Hi all - I brewed my first batch ever on Sunday. American Amber extract kit. OG of 1.043, a tiny bit lower than it’s supposed to be. As of last night, only 3 days after brewing, fermentation had slowed to bubbling only once every minute and a half.

So, standard beginner’s question: “should I be worried?” Or is that OG within the margin of error, and is that fermentation speed not worrisome? I have not yet measured OG again to begin testing when to end primary fermentation.

Thanks for your help,
Dave

Nope, you shouldn’t be worried. All bubbles tell you is that CO2 is being released…they’re really not a reliable indicator of fermentation. Just forget that it’s there for another 2 weeks or so, then check the gravity.

Thanks!

Two weeks? Everything I’ve read says 1-2 week primary fermentation. I was going to start checking gravity on Sunday.

[quote=“dzaffrann”]I was going to start checking gravity on Sunday.[/quote]Patience is your friend - new brewers are often worried about sticking to an arbitrary and concrete schedule like “1-2 weeks in primary” and will rush a beer through the process. Give the yeast at least two weeks (or more) to do their work, then take a gravity reading.

Sounds good to me - thanks for the advice.

I almost always follow a 3 week primary, then stright into bottles. 3 weeks on the yeast cake isnt’ going to hurt anything and in my experience will only make your beer better. No need to use a secondary either IMO unless you are adding fruit, lagering, or aging. I even dry hop in primary.

Doesn’t the extract kits always say ready in 6 weeks?
For my next kit I’m just doing a primary fermentation and then straight to keg.
So it should be about 3 weeks to keg and then if I do a fast carbonation method my keg should be ready a few days after, correct?

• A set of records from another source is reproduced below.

Computed values

Formula & Symmetry & System & Theory & Formation energy from the elements [eV per atom] \\
\hline
Cu$_8$PdB$_8$C$_{31}$N$_{32}$ & P1, triclinic & - & r²SCAN & 0.26 \\
Ca$_3$AlAs$_3$ & Pnma, orthorhombic & - & r²SCAN & -1.27 \\
Ta12MoO33 & C2 & - & HSE06 & -2.87 \\
KInTe$_2$ & I4/mcm, tetragonal & - & r²SCAN & -0.90 \\
Na$_2$CuAl$_2$ & R$\bar{3}$m, rhombohedral & - & r²SCAN & -0.01 \\
CsSmZnTe3 & Cmcm & - & HSE06+D3 & -1.29 \\
VIn$_{17}$Al$_{18}$P$_{36}$ & Pm, monoclinic & - & GGA-PBEsol & -0.37 \\
dihafnium nitride & Pnnm, orthorhombic & no spin & r2SCAN+rVV10 & -1.41 \\
CrSi2-type tantalum digermanide & - & - & r²SCAN & -0.20 \\
Cu$_3$FeS$_4$ & I$\bar{4}$2m, tetragonal & - & HSE06 & -0.34 \\
Os$_2$Al$_3$ & I4/mmm, tetragonal & - & r²SCAN & -0.56 \\
BiInTe2 & R-3m & - & r2SCAN+rVV10 & -0.29 \\
MgPt$_5$Sb & P4/mmm, tetragonal & - & r²SCAN & -0.54 \\
BiTa$_3$O$_9$ & P2$_1$/m, monoclinic & - & r2SCAN+rVV10 & -2.82 \\
RhAlGe & P2$_1$/m, monoclinic & - & r²SCAN & -0.48 \\
Ruddlesden–Popper SRO327 & I4/mmm, tetragonal & - & r²SCAN & -2.23 \\
Ni$_5$Pt$_4$ & I4/mmm, tetragonal & - & r²SCAN & -0.10 \\
Ti$_6$Zn$_7$ & R$\bar{3}$m, rhombohedral & - & r²SCAN & -0.25 \\
TlPm$_4$Te$_3$ & Cmmm, orthorhombic & - & r2SCAN+rVV10 & -1.43 \\
BaCu$_2$V$_2$O$_8$ & I$\bar{4}$2d, tetragonal & - & r2SCAN+U & -2.15 \\
La3Ge5 & Fdd2 & - & r²SCAN & -0.85 \\
ScGa$_2$ & P6/mmm, hexagonal & - & r²SCAN & -0.61 \\
ordered GaSb$_{0.5}$P$_{0.5}$ & I$\bar{4}$2d, tetragonal & - & r2SCAN+rVV10 & -0.33 \\
Ca$_8$Ge$_7$AsO$_{24}$ & P$\bar{1}$, triclinic & - & r2SCANh & -2.40 \\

Simulation summary

Q: What does HSE06 with independent particles, at 405 nm give for tristrontium silicate (P4/ncc) (wavelength: 405)?
A: The real part of the refractive index at 405 nm from HSE06 bands (provided the direct gap exceeds the photon energy) is 1.78 and the Δn at 405 nm (HSE06 bands, for hν < direct Eg) is 0.006.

Calculated properties

formula  space group  system  theory  remark  result
Bi<sub>3</sub>Au<sub>6</sub>Te<sub>2</sub>Se  Cm  at the lattice parameters of Au<sub>6</sub>Sb<sub>3</sub>Te<sub>2</sub>Se  r2SCAN  -  DOS within ~0.4 eV of E<sub>F</sub> 0.359 states/eV per atom
Ti10PbSi  C2/m  -  HSE06  -  DOS within ~0.4 eV of E<sub>F</sub> 0.700 states/eV per atom; maximum phonon frequency at Γ (simulation cell) 305.0 1/cm
SrCdCu₄O₆  Pmm2, orthorhombic  +3.6% biaxial (001) strain at constant perpendicular cell length  r2SCAN  -  DOS within ~0.4 eV of E<sub>F</sub> 0.311 states/eV per atom; half-trace of the in-plane stress tensor (compression negative) 10.38 GPa
Mo<sub>2</sub>W<sub>2</sub>Si<sub>7</sub>Ge  I4mm  -  r²SCAN+SOC  -  DOS within ~0.4 eV of E<sub>F</sub> 0.108 states/eV per atom
Si<sub>4</sub>CGe<sub>3</sub>  Amm2  -  mBEEF  -  DOS within ~0.4 eV of E<sub>F</sub> 0.067 states/eV per atom
ZnCuO2  P4/mmm  -  HSE06+D3(BJ)  -  DOS within ~0.4 eV of E<sub>F</sub> 0.283 states/eV per atom; maximum phonon frequency at Γ (simulation cell) 510.9 1/cm; mixing enthalpy with respect to Fm-3m ZnO and Fm-3m CuO -3.958 meV atom⁻¹
Mg2CoZnCu2  C2/m  -  HISS  -  DOS within ~0.4 eV of E<sub>F</sub> 0.285 states/eV per atom; modulus of rigidity (Hill average) 41.30 GPa; VRH Young's modulus 108.8 GPa; maximum phonon frequency at Γ (simulation cell) 313.4 1/cm; mixing enthalpy with respect to R-3m Mg<sub>2</sub>CoZn<sub>3</sub> and R-3m Mg<sub>2</sub>CoCu<sub>3</sub> -43.74 meV atom⁻¹; Hill-averaged Poisson ratio 0.317
Hf2Pt2Se7Te  Pm  -  rVV10  -  DOS within ~0.4 eV of E<sub>F</sub> 0.218 states/eV per atom
Ga<sub>2</sub>Zn<sub>2</sub>Ca  Fmmm  -  r2SCAN  -  DOS within ~0.4 eV of E<sub>F</sub> 0.327 states/eV per atom; maximum phonon frequency at Γ (simulation cell) 238.0 1/cm
Rh<sub>2</sub>Ti<sub>2</sub>La  Fmmm  -  mBEEF  -  DOS within ~0.4 eV of E<sub>F</sub> 0.873 states/eV per atom
Al<sub>3</sub>Ni<sub>4</sub>Ge  Im-3m  -  PBEsol  -  DOS within ~0.4 eV of E<sub>F</sub> 0.372 states/eV per atom; modulus of rigidity (Hill average) 66.20 GPa; VRH Young's modulus 176.5 GPa; maximum phonon frequency at Γ (simulation cell) 354.4 1/cm; mixing enthalpy with respect to Pm-3m NiAl and Pm-3m NiGe -19.69 meV atom⁻¹; Hill-averaged Poisson ratio 0.333
ZnAl<sub>2</sub>Mo<sub>3</sub>V<sub>6</sub>  Immm  -  HSE06  -  DOS within ~0.4 eV of E<sub>F</sub> 0.682 states/eV per atom
Ag<sub>3</sub>CuV<sub>6</sub>  Amm2  -  r2SCAN  -  DOS within ~0.4 eV of E<sub>F</sub> 0.789 states/eV per atom; maximum phonon frequency at Γ (simulation cell) 305.1 1/cm; mixing enthalpy with respect to I4/mmm V<sub>3</sub>Ag<sub>2</sub> and I4/mmm V<sub>3</sub>Cu<sub>2</sub> 33.95 meV atom⁻¹
CdBa<sub>4</sub>  P-1  -  vdW-DF3-opt1  -  DOS within ~0.4 eV of E<sub>F</sub> 1.356 states/eV per atom
rock-salt HgO  Fm-3m  -  LDA  -  DOS within ~0.4 eV of E<sub>F</sub> 0.341 states/eV per atom; maximum phonon frequency at Γ (simulation cell) 350.9 1/cm
Al<sub>10</sub>TiNb  P312  -  HSE06  -  DOS within ~0.4 eV of E<sub>F</sub> 0.476 states/eV per atom
Pd<sub>2</sub>TiZr<sub>3</sub>  Amm2  -  LDA (VWN)  -  DOS within ~0.4 eV of E<sub>F</sub> 0.788 states/eV per atom
rock-salt HfN  Fm-3m  -  HSE06  -  DOS within ~0.4 eV of E<sub>F</sub> 0.249 states/eV per atom
LuScIn4S8  C2/m  -  PBEsol  -  DOS within ~0.4 eV of E<sub>F</sub> 0.379 states/eV per atom
TaZr<sub>3</sub>Si<sub>4</sub>Te<sub>4</sub>  I4mm  -  r²SCAN+rVV10  -  DOS within ~0.4 eV of E<sub>F</sub> 0.274 states/eV per atom
Al<sub>2</sub>NbHf<sub>3</sub>  C2/m  -  HSE06  -  DOS within ~0.4 eV of E<sub>F</sub> 0.605 states/eV per atom
Pb<sub>3</sub>La<sub>4</sub>GeO<sub>4</sub>  I4mm  at the lattice parameters of La<sub>4</sub>SnPb<sub>3</sub>O<sub>4</sub>  GAM  doubtful  DOS within ~0.4 eV of E<sub>F</sub> 0.426 states/eV per atom
NbTa<sub>2</sub>N<sub>3</sub>  P-62c  -  HSE06  -  DOS within ~0.4 eV of E<sub>F</sub> 0.074 states/eV per atom
Ge2C  I-4m2  -  WC  -  DOS within ~0.4 eV of E<sub>F</sub> 0.082 states/eV per atom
Calculated properties

We ran optB86b-vdW on a neutral V-on-Mg antisite (site 1 of 3) in Mg6VFeO8 (P4/mmm) (32-atom cell) and found that its density of states within about 0.4 eV of the Fermi level is 0.367 states/eV per atom, its spin polarisation near the Fermi level is 10.00 %, its net spin moment of the cell is 15.36 μB and its largest spin moment on one atom is 3.292 μB.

[quote=“crud99”]Doesn’t the extract kits always say ready in 6 weeks?
For my next kit I’m just doing a primary fermentation and then straight to keg.
So it should be about 3 weeks to keg and then if I do a fast carbonation method my keg should be ready a few days after, correct?[/quote]

Yeah, but don’t watch the calendar, watch the beer. 3 weeks should be plenty of time, but don’t rush it if it’s not.

There are a lot of factors that influence fermentation time, and trying to keep the beer to a strict schedule is more likely to cause you trouble than help you, unless you are a professional brewer and time is money.

Cultured yeast can take anywhere from 2 days to over a month to ferment out a batch depending on strain, fermentation temperature, cell count, yeast viability, oxigenation of the wort, gravity of the wort, and probably many others as well. If you are making a typical beer and using an appropriate sized starter of healthy yeast with decent fermentation conditions, you are generally safe leaving an ale for two weeks in the primary before you check to ensure it is done. Done is defined as two or three days in a row with the gravity stable. For lagers, double that to four weeks. Or you can start checking earlier - it may be finished, but don’t assume it will be.